The salient point is that the 18th amendment, which had wide political
support in the first decades of the 20th century was eventually
repealed. Yet, she puts it front and center as proof that the
Constitution can’t be taken all that seriously.
Really?
The history of the Prohibition movement is that it was largely driven
by the political movement in this country known as Progressivism. In
fact, it was one of its most prominent and unifying ideas, closely
related to the burgeoning women’s suffrage movement. Arguably, a case
can be made that the first impact women made on the American political
landscape while en route to the right to vote was in the battle against
booze. The history of the Prohibition movement cannot be told without
recounting the role of the Women’s Christian Temperance Union (WCTU).

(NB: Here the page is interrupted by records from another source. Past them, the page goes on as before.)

DFT results

With HISS+SOC, we obtain for YScC (P2/m, no. 10) a lowest q = 0 optical phonon frequency ν_opt (minus sign if imaginary) of 123.0 cm⁻¹.
With PET-MAD-S 1.6 (machine-learned potential), we obtain for Zr3RhIn3Ge2 (P-62m) an E_f of -0.54 eV per atom.
Calculations on B3AlP3As (Amm2) (at 3 GPa) with DFT-r2SCAN yield a length of lattice vector a of 3.364 Å, a b of 6.878 Å, a c-axis lattice parameter of 9.741 Å, a density of 3.349 g/cm3, an avg. NN distance r_NN of 2.055 Å and a distance from arsenic to the closest atom in its first coordination shell of 2.028 Å.
Calculations on KNaTa2O6 (Fm-3m, no. 225) with DFT-PBEsol yield a shear modulus (VRH average) of 123.5 GPa, an isotropic Young's modulus in the Voigt–Reuss–Hill (VRH) scheme of 308.7 GPa, an elastic stiffness c11 of 464.8 GPa, an elastic stiffness c12 of 76.14 GPa and an elastic stiffness c44 of 90.43 GPa.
Computed values

Task: estimate the r2SCAN meta-GGA result for Ba2PtH6 (space group I4/mmm).
Answer: mean atomic volume 15 Å³ per atom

Calculated properties

At the hybrid DFT (HSE06) level, AsIn₂PS₆ (Imm2, #44) shows an a of 7.194 Å, a lattice constant b of 8.131 Å, a lattice constant c of 9.151 Å, a volumetric mass density of 3.275 g cm⁻³ and a mean nearest-neighbour distance of 2.287 Å.
At the hybrid DFT (HSE06) level, B3 BeTe (+0.8% isotropic strain within the (111) plane) shows an average volume per atom of 22.6 Å^3/atom.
First-principles data

hexagonal UHg<sub>2</sub> in P6/mmm, no. 191 by GGA-PBEsol -> density of states within about 0.2 eV of the Fermi energy 1.450 states/eV per atom, average Fermi velocity 1.920 10⁵ m/s, electron spin polarization in an energy window around E<sub>F</sub> 64.07 %, largest local magnetic moment (spin contribution) 2.573 Bohr magnetons
rhombohedral Hf<sub>2</sub>GaN in R-3m, no. 166, -1.5% uniaxial strain parallel to [11-20] by r²SCAN -> density of states within about 0.2 eV of the Fermi energy 0.335 states/eV per atom, average Fermi velocity 5.614 10⁵ m/s, E(ε) − E(0) 2.828 meV/atom, longitudinal stress in uniaxial tension (+) or compression (−) -3.832 GPa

So it is ironic that the part of the Constitution Rachel Maddow et al
uses to “prove” its fallible irrelevance today was actually crucial to
the thinking of a very liberal movement it its day. In fact, feminists
today owe a debt of gratitude to the brave women who sought, via a war
on liquor, to change their world.
And if Prohibition seems now in hindsight to be absurd and unworkable
(as it indeed turned out to be), it should be considered that the
current “Progressive” wars on things such as smoking and obesity as
part of the national healthcare discussion are not all that far removed
from the mindset that brought us Prohibition. The 18th amendment was
repealed, but it is still referred to by many as a “noble experiment.”
And its failure highlights the flaws of all big government efforts to
micro-manage personal lives.
The presence of an 18th amendment in the Constitution is not evidence
of “bad stuff.” Rather, it is evidence of what can happen when the
people decide to deliberate about an idea over decades, only to find
that all their best hopes and efforts don’t turn out to be practical.

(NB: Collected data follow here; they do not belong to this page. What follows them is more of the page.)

DFT results

formula & symmetry & case & theory & remark & result & experiment \\
\hline
ZnAl₂SnO₆ & P-3m1 & +2% biaxial (0001) strain at constant perpendicular cell length & PBE+D3(BJ) & - & mean nearest-neighbour distance 1.914 Å; shortest Zn–X distance (X in the first shell) 2.143 Å; longest center-to-vertex distance in the Zn coordination polyhedron 2.143 Å & - \\
Ca2CuAsO4 & P4/mmm & - & MACE-MPA-0 (machine-learned potential) & - & c44 19.31 GPa; polycrystalline Poisson's ratio ν (Hill average) 0.307; longitudinal acoustic velocity (polycrystalline average) 5.947 km/s; isotropic aggregate VS 3.140 km/s; elastic Debye temperature θD 441.8 K & - \\
SiC (carborundum) & P6₃/mmc & - & r²SCAN & - & average DOS within approximately ±0.2 eV of the Fermi level 0.092 states/eV per atom & - \\
ScAl₂B₅P₈ & Cm & - & PBEsol & - & volume 14.6 A^3/atom & - \\
Sc₂InGa₂N₅ & Immm & external pressure of 6 GPa & MACE-MPA-0 (machine-learned potential) & - & volume 10.9 A^3/atom & - \\
Ge₅Sn₇ & Cm & - & PBEsol & - & formation enthalpy 0.07 eV per atom & - \\
Hf2Y & R-3m & - & PET-MAD-S 1.6 (machine-learned potential) & - & compression modulus 61 GPa & - \\
Ni₃Sn₄ & C2/m & biaxial ε∥ = -1%, (100) plane & PBEsol & - & volume 17.3 A^3/atom & unstrained Ni3Sn4 (C2/m): volume 17.86 Å³/atom (diffraction) \\
HfNb & P2₁/m & - & vdW-DF & - & isotropic aggregate VS 1.756 km/s; elastic Debye temperature θD 214.7 K & - \\
β-germanium(II) telluride & - & - & GW (G₀W₀@PBE) & doubtful: the step to a band edge, which was taken from another method's bands, may not hold here & calculated lowest direct band-gap energy E_dir 0.355 eV & - \\
Ti & P6/mmm & at 4 GPa & PBE & doubtful: the average over energy may be far from the value at the Fermi level itself, and can even change the other way & average DOS within approximately ±0.2 eV of the Fermi level 0.956 states/eV per atom & - \\
LaTaN₂O & Fmmm & uniaxial strain ∥ [010]: -1% & r²SCAN & - & electron band mass 0.38 mₑ & - \\
Cd₄SbB₃O₁₀ & Cm & biaxial ε∥ = -2%, (010) plane & PBE & - & energy relative to the unstrained structure 5.368 meV per atom; average in-plane stress (tensile positive) -3.270 GPa & - \\
Ag₂CoAl & P3m1 & external pressure of 2.5 GPa & LDA (VWN) & - & calculated band gap 0.00 eV & - \\
MgCdSn₂O₆ & R3 & +1.5% biaxial (11-20) strain at constant perpendicular cell length & SevenNet-l3i5+D3(BJ) (machine-learned potential) & - & energy relative to the unstrained structure 5.071 meV per atom; average in-plane stress (tensile positive) 4.247 GPa & - \\
GeSi₉C₂ & Cm & biaxial ε∥ = -1.5%, (010) plane & PBEsol & - & volume 16.1 A^3/atom & - \\
InGaSe2 & R3m & +3% biaxial strain in the (0001) plane, other dimensions held & HSE06@PBE & doubtful: the step to a band edge, which was taken from another method's bands, may not hold here & calculated band gap 0.00 eV & - \\
zinc-blende indium mononitride & - & - & PBE & without LO-TO splitting & maximum zone-center phonon frequency (no LO-TO splitting) 435 cm⁻¹ & InN (F-43m): highest zone-centre phonon 457 cm⁻¹ (film, Raman scattering) \\
Li₄Au₂PbSn & R3m & - & revPBE & - & volume 18.7 A^3/atom & - \\
NiRu & R-3m & - & PBEsol & - & formation enthalpy 0.16 eV per atom & - \\
HfSi3C2Ge2 & P3m1 & at 15 GPa & PET-OMat-S (machine-learned potential) & - & volume 13.5 A^3/atom & - \\
InGaS₃ & R-3 & - & MACE-MPA-0 (machine-learned potential) & - & volume 20.7 A^3/atom & - \\
BaCaCr₂O₆ & P4/mmm & spin-restricted & PBE & doubtful: it includes the strain energy of another functional's geometry & energy difference ΔE relative to the ferromagnetically initialised solution 210.5 meV per Cr atom & - \\
NaLuTi2O6 & Amm2 & at 5 GPa & WC & - & harmonic mean of the directional hole effective masses 1.367 mₑ & - \\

And the 21st amendment to the Constitution, the one repealing the 18th
amendment, is evidence that our system works very well.
But the Rachel Maddow’s of the world have no patience for process.

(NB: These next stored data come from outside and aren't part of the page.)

DFT results

| Formula | Space group | System | Method | Remark | Volume [Å³/atom] | experiment |
|---|---|---|---|---|---|---|
| Br2 K1 Tl1 | P-3m1, trigonal | - | LDA | - | 33.0 | - |
| As2 Ba1 Ni1 Pd1 | I-4m2, tetragonal | - | vdW-DF | - | 23.0 | - |
| Hf1 Si1 Ti1 | P63/mmc, hexagonal | - | PBEsol | - | 16.2 | - |
| MgTiAgTl | F-43m | - | LDA | - | 18.0 | - |
| HfCo2 | Fd-3m | -1.5% biaxial strain in the (001) plane | PBEsol | - | 12.8 | unstrained HfCo2 (Fd-3m): volume 13.68 Å³/atom (diffraction) |
| Cu5 Mg3 O8 | Pm, monoclinic | - | PBE | - | 11.9 | - |
| TaN | P-62m | +3% biaxial strain in the (0001) plane | AM05 | - | 11.7 | unstrained TaN (P-62m): volume 11.34 Å³/atom (diffraction) |
| N7 Ti6 Zr1 | C2/m, monoclinic | biaxially strained by +0.8% in the (001) plane | PBEsol | - | 9.8 | - |
| C1 N2 Nb1 Ti2 | P3m1, trigonal | - | PBEsol | - | 9.9 | - |
| ordered Cs0.75Rb0.25 | Fm-3m, cubic | - | CHGNet 0.3.0 (machine-learned potential) | - | 106.0 | - |
| WC-type tungsten mononitride | - | - | AM05 | - | 10.1 | volume 10.23 Å³/atom (diffraction) |
| Cu1 F2 Li1 | P4/mmm, tetragonal | - | optB88-vdW | doubtful: it relaxed to a cell whose proportions differ from the given one's by over 8% | 10.8 | - |
| BiSb3Te6 | C2/m | - | PET-OMat-S+D3(BJ) (machine-learned potential) | - | 32.5 | - |
| As1 Bi3 O7 | P-1, triclinic | biaxially strained by -1% in the (001) plane | PBE | - | 14.6 | - |
| ordered SnSe0.5Te0.5 | Cm, monoclinic | uniaxial strain ε = -0.75% along [001] | MACE-MPA-0 (machine-learned potential) | - | 30.5 | - |
| Fe4 Sb2 Zr3 | P-62m, hexagonal | uniaxial strain ε = +1.5% along [11-20] | PBE | - | 17.2 | - |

Their talk of a Living Constitution does not involve the idea of
lengthy national debate and structured deliberation. Quite the
contrary, were Prohibition the law of the land today, they would ignore
the remedy of a new Constitutional amendment and opt instead for
various legal maneuvers rendering the wording in the Constitution
itself moot.
In other words, in pursuit of a Living Constitution, what they really
seek is its effective death as a document to be taken seriously.